Rising Dollar Pinches International Stock ETF Returns

The U.S. dollar is back in the headlines.

Stubbornly high inflation has pushed rates in the U.S. up relative to rates in other countries, lending support to the greenback.

That has investors thinking about currency impacts again. A stronger dollar makes U.S. exporters less competitive. It makes profits generated overseas less valuable when converted back into dollars. It makes dollar-denominated debt more burdensome for foreign borrowers. And so on.

There are a host of effects from the strong dollar that investors should consider. Perhaps the most straightforward, however, is the impact that the rising dollar has on international stock ETFs.

When the dollar rises, stocks held by those exchange-traded funds are worth less—all else equal. For instance, a stock that trades for 150 yen is worth $1 when the dollar-yen exchange rate is 150. But when that exchange rate moves to 155, suddenly the stock is worth less than a buck.

For investors in international equity ETFs, this can drag down returns.

Affects on Japanese-Focused ETFs

This year, the Japanese yen has moved lower by nearly 10% compared to the U.S. dollar.
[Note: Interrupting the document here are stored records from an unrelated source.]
Relaxed crystal structures

ZnS2 (Pa-3), relaxed in HSE06:
{"group": "Pa-3", "cell": {"a": 5.963}, "sites": [["Zn", "4a", 0, 0, 0], ["S", "8c", 0.4001, 0.4001, 0.4001]]}

BeS2 (P-421m), relaxed in HSE06:
{"group": "P-42_1m", "cell": {"a": 4.654, "c": 5.74}, "sites": [["Be", "2a", 0, 0, 0], ["S", "4e", 0.1585, 0.6585, 0.1995]]}

ZnS (Pa-3), relaxed in HSE06:
{"group": "Pa-3", "cell": {"a": 6.659}, "sites": [["Zn", "8c", 0.3433, 0.3433, 0.3433], ["S", "8c", 0.1437, 0.1437, 0.1437]]}

Zn2S (Pa-3), relaxed in HSE06:
{"group": "Pa-3", "cell": {"a": 6.161}, "sites": [["S", "4a", 0, 0, 0], ["Zn", "8c", 0.3883, 0.3883, 0.3883]]}
Relaxed structures: P-3m1 MgBr2(0001) on I-42m Ag2BaGeS4(100)

4 cells of MgBr2(0001) on 1 of Ag2BaGeS4(100), with [1-100] along [010]; the film is strained by +4.6% and +2.9% in the plane and −2.4% along its normal. The learned potential PET-MAD placed the film on the substrate, for up to three pairs of terminations. DFT then relaxed up to 6 Å on each side of the interface, with the rest of the substrate held and the rest of the film rigid, and the same atoms of each slab alone.

The interface (14 Ag, 7 Ba, 24 Br, 7 Ge, 12 Mg and 28 S atoms), relaxed in r2SCAN+rVV10:
92
Lattice="6.8125 0 0 0 8.0011 0 0 0 56" pbc="T T F"
S 1.235 2.613 7.433
S 5.571 5.387 7.434
Ge 6.81 4.001 8.623
Ag 3.254 2.575 8.831
Ag 3.553 5.416 8.832
Ba 0.004 7.997 8.865
S 5.453 2.768 9.96
S 1.356 5.232 9.959
S 2.095 1.252 10.934
S 4.718 6.751 10.934
Ge 3.406 0.001 12.205
Ag 6.772 1.869 12.159
Ba 3.408 4.003 12.249
Ag 0.035 6.132 12.161
S 4.7 1.251 13.504
S 2.113 6.75 13.504
S 1.293 2.75 14.323
S 5.519 5.252 14.323
Ba 0 0 15.617
Ag 3.406 2 15.617
Ge 0 4.001 15.617
Ag 3.406 6.001 15.617
S 5.519 2.75 16.91
S 1.293 5.252 16.91
S 2.113 1.251 17.73
S 4.7 6.75 17.73
Ge 3.406 0 19.023
Ag 0 2 19.023
Ba 3.406 4.001 19.023
Ag 0 6.001 19.023
S 4.7 1.251 20.316
S 2.113 6.75 20.316
S 1.293 2.75 21.136
S 5.519 5.252 21.136
Ba 0 0 22.429
Ag 3.406 2 22.429
Ge 0 4.001 22.429
Ag 3.406 6.001 22.429
S 5.519 2.75 23.723
S 1.293 5.252 23.723
S 2.113 1.251 24.542
S 4.7 6.75 24.542
Ge 3.406 0 25.842
Ba 3.405 4 25.803
Ag 0.009 1.65 25.853
Ag 6.803 6.352 25.853
S 4.715 1.242 27.124
S 2.096 6.758 27.124
S 1.35 2.725 28.085
S 5.457 5.273 28.085
Ag 3.515 2.576 29.237
Ag 3.292 5.42 29.237
Ba 6.81 7.999 29.273
Ge 6.809 3.998 29.382
S 5.551 2.633 30.581
S 1.256 5.362 30.579
Br 6.779 0.028 33.42
Br 3.344 2.029 33.469
Br 3.394 6.037 33.466
Br 6.779 4.032 33.573
Mg 4.496 0.029 34.913
Mg 1.101 2.038 34.945
Mg 4.513 4.031 34.944
Mg 1.106 6.023 34.924
Br 2.218 0.023 36.364
Br 5.632 1.994 36.38
Br 2.267 4.036 36.397
Br 5.643 6.065 36.383
Br 6.758 0.026 39.603
Br 3.352 2.027 39.603
Br 6.758 4.027 39.603
Br 3.352 6.027 39.603
Mg 4.491 0.027 41.049
Mg 1.084 2.027 41.049
Mg 4.491 4.027 41.049
Mg 1.084 6.028 41.049
Br 2.222 0.026 42.496
Br 5.628 2.026 42.496
Br 2.222 4.027 42.496
Br 5.628 6.027 42.496
Br 6.742 0.026 45.7
Br 3.335 2.026 45.7
Br 6.742 4.026 45.7
Br 3.335 6.027 45.7
Mg 4.47 0.027 47.145
Mg 1.064 2.027 47.145
Mg 4.47 4.027 47.145
Mg 1.064 6.028 47.145
Br 2.202 0.025 48.598
Br 5.608 2.025 48.598
Br 2.202 4.026 48.598
Br 5.608 6.026 48.598

The strained slab of P-3m1 MgBr2(0001) alone (24 Br and 12 Mg atoms), relaxed in r2SCAN+rVV10:
36
Lattice="6.8125 0 0 0 8.0011 0 0 0 28.8" pbc="T T F"
Br 6.767 0.019 6.841
Br 3.361 2.019 6.841
Br 6.767 4.019 6.841
Br 3.361 6.019 6.841
Mg 4.497 0.021 8.295
Mg 1.091 2.021 8.295
Mg 4.497 4.022 8.295
Mg 1.091 6.022 8.295
Br 2.229 0.019 9.74
Br 5.635 2.019 9.74
Br 2.229 4.019 9.74
Br 5.635 6.02 9.74
Br 6.755 0.018 12.964
Br 3.348 2.018 12.964
Br 6.755 4.018 12.964
Br 3.348 6.019 12.964
Mg 4.487 0.018 14.41
Mg 1.081 2.018 14.41
Mg 4.487 4.019 14.41
Mg 1.081 6.019 14.41
Br 2.218 0.017 15.857
Br 5.624 2.017 15.857
Br 2.218 4.018 15.857
Br 5.624 6.018 15.857
Br 6.738 0.017 19.062
Br 3.332 2.017 19.062
Br 6.738 4.018 19.062
Br 3.332 6.018 19.062
Mg 4.467 0.018 20.506
Mg 1.06 2.018 20.506
Mg 4.467 4.019 20.506
Mg 1.06 6.019 20.506
Br 2.199 0.016 21.959
Br 5.605 2.017 21.959
Br 2.199 4.017 21.959
Br 5.605 6.017 21.959

Relaxed structures: TaV3Co4Ge4

The Ta and V atoms of TaV3Co4Ge4 were arranged in different patterns on the sites that they share. All patterns used one cell of 24 atoms with 8 of these sites, and the atoms and the lattice relaxed.

TaV3Co4Ge4 (Cc), relaxed in PBEsol:
{"group": "Cc", "cell": {"a": 7.313, "b": 12.088, "c": 7.832, "beta": 117.79}, "sites": [["Co", "4a", 0.0312, 0.0563, 0.0554], ["Co", "4a", 0.0316, 0.443, 0.5644], ["Co", "4a", 0.2176, 0.3026, 0.4374], ["Co", "4a", 0.2249, 0.1951, 0.9422], ["Ge", "4a", 0.0608, 0.2492, 0.1132], ["Ge", "4a", 0.0614, 0.2526, 0.627], ["Ge", "4a", 0.1862, 0.4927, 0.382], ["Ge", "4a", 0.1954, 0.0083, 0.8744], ["Ta", "4a", 0.4104, 0.3632, 0.8113], ["V", "4a", 0.343, 0.1107, 0.6794], ["V", "4a", 0.3437, 0.3888, 0.1874], ["V", "4a", 0.403, 0.1362, 0.31]]}

TaV3Co4Ge4 (Cm), relaxed in PBEsol:
{"group": "Cm", "cell": {"a": 12.099, "b": 7.312, "c": 9.195, "beta": 131.13}, "sites": [["Co", "2a", 0.0246, 0, 0.4428], ["Co", "2a", 0.0266, 0.5, 0.4397], ["Co", "2a", 0.0832, 0.5, 0.0545], ["Co", "2a", 0.0877, 0, 0.0673], ["Co", "4b", 0.1645, 0.2492, 0.9407], ["Co", "4b", 0.2252, 0.2542, 0.5621], ["Ge", "2a", 0.1746, 0.5, 0.3648], ["Ge", "2a", 0.1877, 0, 0.3854], ["Ge", "2a", 0.306, 0.5, 0.1232], ["Ge", "2a", 0.3081, 0, 0.1307], ["Ge", "4b", 0.0616, 0.2588, 0.6171], ["Ge", "4b", 0.4465, 0.2534, 0.8867], ["Ta", "2a", 0.2668, 0, 0.8133], ["Ta", "2a", 0.4497, 0.5, 0.6813], ["V", "2a", 0.2697, 0.5, 0.819], ["V", "2a", 0.4563, 0, 0.691], ["V", "4b", 0.2924, 0.2522, 0.3135], ["V", "4b", 0.4802, 0.2544, 0.1893]]}

TaV3Co4Ge4 (P-1), relaxed in PBEsol:
{"group": "P-1", "cell": {"a": 7.061, "b": 7.064, "c": 7.831, "alpha": 104.28, "beta": 103.69, "gamma": 117.62}, "sites": [["Co", "2i", 0.0259, 0.6657, 0.4375], ["Co", "2i", 0.0837, 0.2247, 0.0643], ["Co", "2i", 0.4165, 0.2737, 0.9446], ["Co", "2i", 0.473, 0.8382, 0.5581], ["Ge", "2i", 0.192, 0.4271, 0.8823], ["Ge", "2i", 0.1956, 0.4469, 0.3868], ["Ge", "2i", 0.3006, 0.0683, 0.1315], ["Ge", "2i", 0.3151, 0.0618, 0.6204], ["Ta", "2i", 0.2659, 0.793, 0.8134], ["V", "2i", 0.0427, 0.0177, 0.3176], ["V", "2i", 0.23, 0.704, 0.1871], ["V", "2i", 0.4553, 0.4795, 0.6909]]}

That’s subtracted nearly 1000 basis points from the returns of iShares MSCI Japan ETF (EWJ), which is up less than 5% this year.

Fortunately, ETF investors have the option to hedge currency exposures if they choose. The hedged version of EWJ, the iShares Currency Hedged MSCI Japan ETF (HEWJ), is up 16% year-to-date.

Another currency-hedged ETF, the WisdomTree Japan Hedged Equity Fund (DXJ), which holds a basket of stocks that benefit from a weaker yen, is up even more—21%.

Of course, few investors can accurately time currency moves—especially over the short-term. But that doesn’t change the fact that, whether consciously or not, investors in international stock ETFs are making a bet on where the dollar is headed.